Public Comment

Commentary: Regulation Field Serves Just a Few By MARK McDONALD

Tuesday March 28, 2006

Who could oppose something as apple pie as a baseball facility? Anybody, as long as the impacts and costs are too severe.  

The letter by baseball parent Ed Mahley (March 17) promoting a regulation baseball facility for the Derby Field contains many false facts. Moreover, his letter demonstrates why folks are so polarized about this last shred of open space in our part of town. It is disappointing to see how little the baseball proponents care about other kids’ sports teams, costs, and those people who will be seriously affected by the huge facility they are trying to jam into our crowded neighborhood. The proposed regulation facility would cost unknown millions of dollars that we don’t have and most likely will be used primarily by this one small sports group. Mr. Mahley claims that Berkeley High’s baseball teams can only use Derby Field if Derby Street is closed and a regulation-size baseball facility is installed. This is not true as the field with Derby Street left open is still a huge area and would serve well as a practice field and still guarantee usage by other school sports teams. The Derby-Open plan would also guarantee access to the public when not in use by school athletes and preserve the popular Farmers’ Market as is. The 10 regulation games could still occur at the San Pablo Field which is regulation size.  

Who’s going to pay the undetermined millions for their new baseball facility? I believe the City of Berkeley’s general fund is the only source available right now. The school district is already requesting the city to pay $100,000 towards the impact study to close Derby Street. The school district does have the $800,000 needed to construct the multi-use plan which includes the baseball practice field and leaves Derby Street open. This plan is the product of a long public process involving hired architects and serves everybody, guaranteed, including the Farmer’s Market and the public. The ballpark proponents claim that mysterious outside donors will foot the bill for the regulation size ballfield, but many years have passed and these have so far failed to appear. The expensive artificial turf at Berkeley High School’s football field is in bad shape and needs replacement and no outside support has materialized here either. Warning to reader: The baseball ballpark proponents have recently added “multi-use” to their title, borrowing from their opposition the original “multi-use field” group. There is no guarantee that any other Berkeley High sports team would be able to use the ballfield facility. There is no credible guarantee that the public won’t be locked out to prevent damage to the expensive baseball diamond, as some other school departments do. There is a possibility that the proposed baseball facility would be rented out to other baseball groups. Although they deny it and it may not happen immediately, the baseballers are thinking night games with night lights and a sound system. This is one reason why many of the locals are so bitter about this issue. Any Berkeley citizen should ask themselves how they would feel about paying for a bright noisy sports facility in front of their house on the only open space around that they probably would be locked out of between games? 

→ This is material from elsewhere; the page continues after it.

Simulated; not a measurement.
{"formula": "MgCu5In2", "space_group": "P4/mmm", "property": "optical response and colour of a metal", "method": {"name": "r²SCAN", "program": "dft", "known_error": "In our tests on 21 metals, its reflectance near 633 nm missed the measured one by 4 percentage points in the median, but by 19 to 28 in copper, TiN and AuAl₂, and in an earlier test by 38 in VN."}, "notes": ["The spectrum is that of independent particles, without local fields or spin–orbit coupling. The free electrons' damping isn't calculated, but taken as 0.1 eV. The transitions between bands are smeared by 0.1 eV, and their lifetimes, which would smooth peaks and dips, are left out.", "A reflectance is a flat surface's at normal incidence, and the colour is that of its mirror reflection in daylight. They and ε are means over polarisations. The film is free-standing and has that mean ε, and the sunlight is AM1.5G. The sphere is far smaller than the wavelength, and a value for a range is a mean over photon energy. The dip is the lowest clear local minimum from 390 to 750 nm, and its place is only rough.", "r²SCAN puts the filled d bands of Cu too high, so any transitions from them begin too low, in a true metal by some tenths of an eV.", "The lowest plasmon is taken as the first energy at which ε₁ rises through zero with an ε₂ under 2, or under 5 if that zero is sharp. The strongest peak of energy loss can lie far higher. Over 8 eV ε₁ often grazes zero, so the plasmon can be many eV wide, and another zero could have counted. Its energy hasn't been tested against measurement."], "structure": {"cell": {"a": 4.368, "c": 6.178}, "sites": [["Mg", "1a", 0, 0, 0], ["Cu", "1d", 0.5, 0.5, 0.5], ["Cu", "4i", 0, 0.5, 0.2653], ["In", "1b", 0, 0, 0.5], ["In", "1c", 0.5, 0.5, 0]], "relaxed_in": "r²SCAN", "starting_structure": "a calculated one from the Open Quantum Materials Database"}, "values": {"unscreened_plasma_energy_of_free_electrons_eV": 8.03, "least_unscreened_plasma_energy_over_polarisations_eV": 7.73, "polarisation_of_plasmon_and_onset": "none, as they are those of the mean ε", "lowest_plasmon_eV": 12.6, "interband_onset_eV": null, "reflectance_percent": {"450 nm": 59, "550 nm": 52, "633 nm": 41, "650 nm": 39}, "permittivity_at_633_nm": {"ε1": 2.0, "ε2": 11}, "dip_in_reflectance": {"wavelength_nm": 650, "reflectance_percent": 39}, "interband_ε2": {"0.5 eV": 34, "0.75 eV": 11, "1 eV": 4.6, "1.25 eV": 2.3, "1.5 eV": 1.6, "2 eV": 12, "3 eV": 15, "5 eV": 5.3}, "colour_CIELAB": {"L*": 77, "a*": -4, "b*": -8, "C*": 9}, "sunlight_absorbed_by_an_opaque_piece_percent": 27, "daylight_through_a_10_nm_film_percent": 26, "width_of_hyperbolic_range_eV": 0.0, "absorption_of_a_small_sphere_in_water_um2_per_um3": {"400 to 700 nm": 17, "700 to 1350 nm": 4.6}, "mean_interband_ε2_from_800_to_2500_nm": 7.8}, "ground_state": {"method": "r²SCAN", "program": "dft", "energy_above_hull_meV_per_atom": 80, "magnetic_order": "none"}, "notes_on_the_results": {"notes": ["The free electrons' plasma energy is 8.03 eV (8.2 across c and 7.7 along c). The mean ε₁ first rises through zero at 1.88 eV, but with an ε₂ of 7.8 that is too damped to count as a plasmon. The lowest zero that is sharp, or has little loss, is the plasmon at 12.60 eV.", "Up to 8 eV, the mean ε₂ of the transitions between bands has a local peak of 18 at 2.5 eV. It is already over 1 at 0.3 eV, the lowest energy that is looked at, so no onset is given. A clear window, in which it stays under 1 just above the plasmon, is looked for only where the plasmon lies under 5 eV.", "At 633 nm, depending on the polarisation, it reflects 39% across c and 45% along c, a contrast of 6 points.", "Between 0.5 and 5 eV, a small sphere of it in water absorbs with its most prominent peak at 1.79 eV, where its cross-section for each volume is 35 μm² per μm³ and ε is −4.7 + 4.6i for the polarisation that absorbs most. By 5 eV that cross-section has risen further, to 101. The sphere's plasmon needs ε₁ near −3.5 and a small ε₂.", "From 2.14 eV to 2.32 eV, ε₁ is negative for one polarisation and positive for another, and that is the widest of several such stretches. But to count as hyperbolic it has to be larger in size than ε₂ in both, and no such range is 0.05 eV wide. Within that stretch it comes nearest at 2.22 eV, where ε is 1.2 + 17i across c and −1.5 + 20i along c."]}, "run_times": {"this_property": ["r²SCAN single point with independent-particle optics (8 atoms, 490 k-points, 245-point k-mesh for the optics, 104 bands, k·p interpolation between the k-points): 49 s on 4 vCPUs (AMD EPYC)."]}}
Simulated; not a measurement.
{"formula": "Sn3GeTe4", "space_group": "R3m", "property": "lattice thermal conductivity", "of": {"temperature_K": 600}, "method": {"name": "the phonons' Boltzmann equation with three-phonon, four-phonon and isotope scattering, and wave-like tunnelling between branches, on forces from r²SCAN+rVV10", "program": "The DFT code, phono3py 4.13 and FourPhonon 1.3, with our own scripts for the force constants", "known_error": "In our tests near 300 K, some in PBEsol, crystals that were too anharmonic for this method or had imaginary modes came out at 0.3 to 4 times the measured value."}, "notes": ["The conductivity is the ordered model's. Scattering by disorder is left out, so the disordered alloy's may be several times lower, above all where it mixes unlike masses.", "Wavevectors q are in the reciprocal axes of the conventional cell.", "The values leave out spin–orbit coupling.", "The remaining notes are on the crystal's structure and ground state.", "The ground state's two gaps alone don't show whether spin–orbit coupling has inverted the bands.", "With spin–orbit coupling a gap in r²SCAN+rVV10 is usually too narrow, unless the bands are inverted, so it needn't be nearer the real one than the gap without."], "caution": "Some of these results are doubtful; see the notes after them.", "values": {"conductivity_W_per_m_K": null}, "structure": {"cell": {"a": 8.819, "c": 11.111}, "sites": [["Sn", "9b", 0.1669, 0.8331, 0], ["Ge", "3a", 0, 0, 0.6442], ["Te", "3a", 0, 0, 0.1822], ["Te", "9b", 0.1613, 0.8387, 0.518]], "relaxed_in": "r²SCAN+rVV10", "starting_structure": "an ordered model of a disordered alloy, made by putting other elements into a structure from the Materials Project or the Crystallography Open Database and relaxing it with the learned potential PET-OMat"}, "ground_state": {"method": "r²SCAN+rVV10", "program": "dft", "energy_above_hull_meV_per_atom": 19, "magnetic_order": "none"}, "notes_on_the_results": {"notes": ["The conductivity isn't settled, since in displacements as large as thermal motion's at 600 K the cubic forces are 38.0% of the harmonic ones, and we trust force constants of the lattice at rest only up to 30%. Its phonons' widths are on average 7.8% of their frequencies. The fitted force constants give no imaginary phonon.", "The solution itself came to 0.97 W/(m K), as a mean over directions. That and the figures below may be far off, and count as no values. In our tests, crystals that were too anharmonic mostly came out at 0.4 to 0.9 times their measured conductivities, but CuI at 4 times. The force constants were fitted to the forces in 170 randomly displaced supercells, without the long-range forces of Born charges, which couldn't be calculated.", "By direction, the solution came to 1.00 W/(m K) in the plane of a and b, and 0.92 along c.", "The heat capacity is 1.32 MJ/(m³ K). In displacements as large as classical thermal motion's, the cubic forces are 38% of the harmonic ones. The strongest bonds set that figure, which says little of a loosely held atom. Over all the modes, most of which carry little heat, the phonons' widths are on average 7.8% of their frequencies, and would be 4.4% without four-phonon scattering. Four-phonon collisions make 27% of the scattering of those that carry the heat.", "Half of the heat is carried by phonons below 47 cm⁻¹, and nine tenths below 100, in a spectrum that reaches 154. Half is carried by free paths of over 2.6 nm, in modes that hold 7.5% of the heat capacity. Half is carried by phonons that are faster than 1.5 km/s, and half by those that live longer than 1.8 ps. These medians follow whichever modes still carry the heat, so more scattering can raise them.", "By frequency, in steps of 20 cm⁻¹ from zero, the shares of the heat are 17, 26, 21, 19, 8 and 5%, with 4% above 120. By branch, counted from the lowest at each wavevector, the first 6 carry 23, 15, 11, 5, 3 and 3%, and the other 18 together 39%.", "These are the 8 modes with the largest shares of the heat on this mesh of 1,701 wavevectors, each with its number of equivalent wavevectors, its frequency, speed and lifetime, and their joint share: branch 2 at q = (1/9, 0, 0), ×6, 10 cm⁻¹, 2.5 km/s, 18 ps, 1.7%; branch 3 at q = (1/9, 0, 0), ×6, 17 cm⁻¹, 3.8 km/s, 8.2 ps, 1.7%; branch 1 at q = (0, 1/9, 1/7), ×6, 11 cm⁻¹, 2.7 km/s, 18 ps, 1.6%; branch 1 at q = (1/9, 0, 0), ×6, 10 cm⁻¹, 2.3 km/s, 17 ps, 1.3%; branch 2 at q = (1/9, 1/9, 1/7), ×12, 19 cm⁻¹, 2.9 km/s, 6.2 ps, 1.1%; branch 3 at q = (0, 0, 1/7), ×2, 12 cm⁻¹, 2.7 km/s, 28 ps, 1.0%; branch 1 at q = (1/9, 1/9, 1/7), ×12, 15 cm⁻¹, 2.2 km/s, 8.4 ps, 0.8%; branch 2 at q = (1/9, 0, 1/7), ×6, 9 cm⁻¹, 1.3 km/s, 34 ps, 0.7%. The modes nearest Γ also stand for the longer waves that the mesh misses, so their shares, and those of the lowest frequencies, depend on the mesh. The four-phonon rates are sampled at random, so the lifetime and share of a mode that is scattered mostly that way can be far off.", "It would be 47% higher without four-phonon scattering, the same with one isotope of each element, and 5% lower by relaxation times, which treat every collision as resisting the flow. Tunnelling between modes gives 19% of it, or 0.19 W/(m K), which is left out of the shares of the heat above. Tunnelling isn't calculated again for any figure in grains, with one isotope or without four-phonon scattering. Our own correction for the longest sound waves, which phono3py's mesh samples poorly, gives 4% of the conductivity. In grains of 100 nm, whose walls scatter every phonon, it is 0.92 W/(m K), or 95% as much.", "At 600 K its phonons are strongly damped. Heat then also shifts their frequencies, which is left out, and can change the value by a third or more.", "A separate calculation of its harmonic spectrum, by frozen waves, found no imaginary mode at its own wavevectors.", "The remaining notes are on the crystal's structure and ground state.", "In r²SCAN+rVV10, a gap as narrow as this crystal's is often half the real one, or less."]}, "run_times": {"this_property": ["Drawing of randomly displaced supercells: 1 s on 4 vCPUs (Intel Xeon).", "r²SCAN+rVV10 single point, 172 runs: from 9 s (24 atoms, 24 k-points) to 50 s (40 atoms, 16 k-points) on 16 vCPUs, summing to 57 min.", "r²SCAN+rVV10 single point, 2 runs (24 atoms, 2×2×2 k-mesh): 17 to 20 s each on 4 vCPUs (AMD EPYC).", "phono3py and FourPhonon, phonon Boltzmann transport with three-phonon scattering and randomly sampled four-phonon processes, after a fit of force constants to given forces (8 atoms, 1,701 three-phonon q-points): 4.0 min on 16 vCPUs (AMD EPYC).", "Together these used 16 vCPU-hours."]}}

Especially frustrating is the fact that the Berkeley Unified School District is currently partners with the school departments of Richmond and Albany in a multiple field sports complex near Gilman Street and is sharing costs on a variety of fields for different sports except baseball. The other cities’ school departments have been forced to proceed without Berkeley regarding their regulation baseball field and are scrambling to replace the $2 million dollars that would have been Berkeley’s share. Berkeley’s school district is not participating because of their plan to build their own baseball facility at Derby Street, regardless of how much more expensive it is and who it impacts. They claim it is better for the baseball players to have the closer location. Why is it all right for all the other sports teams to use the Gilman street site but not the baseball players?  

When the School Board first tried to take possession of Derby Street seven years ago, they told the Farmers’ Market they had to leave. Fortunately, public support for the market and the inability to find another location halted the city from surrendering the land to the school district . Now the baseballers are back and say that the market can move around the corner onto a basketball court that will be built. Readers should understand the hostility this school board holds for the Market and to move it off city controlled land onto school district controlled land does not bode well for it’s future . This was demonstrated last week at the School Board meeting when public pressure finally forced the board to move ahead with opening the field which has been in limbo all these years hostage to the baseball facility plan. Assuming that Berkeley’s student athletes would be using the field and needing bathrooms, a request was made to open those at the adjacent Alternative School. Just the possibility that a Berkeley citizen attending the market might use the bathrooms caused the board to issue a resounding no. We need an affordable multi-use field that serves everybody for Derby Field. The City Council should not cooperate with any effort to close Derby Street, a vital emergency route, for just one small vocal sports group.  

 

Mark McDonald is a Berkeley resident.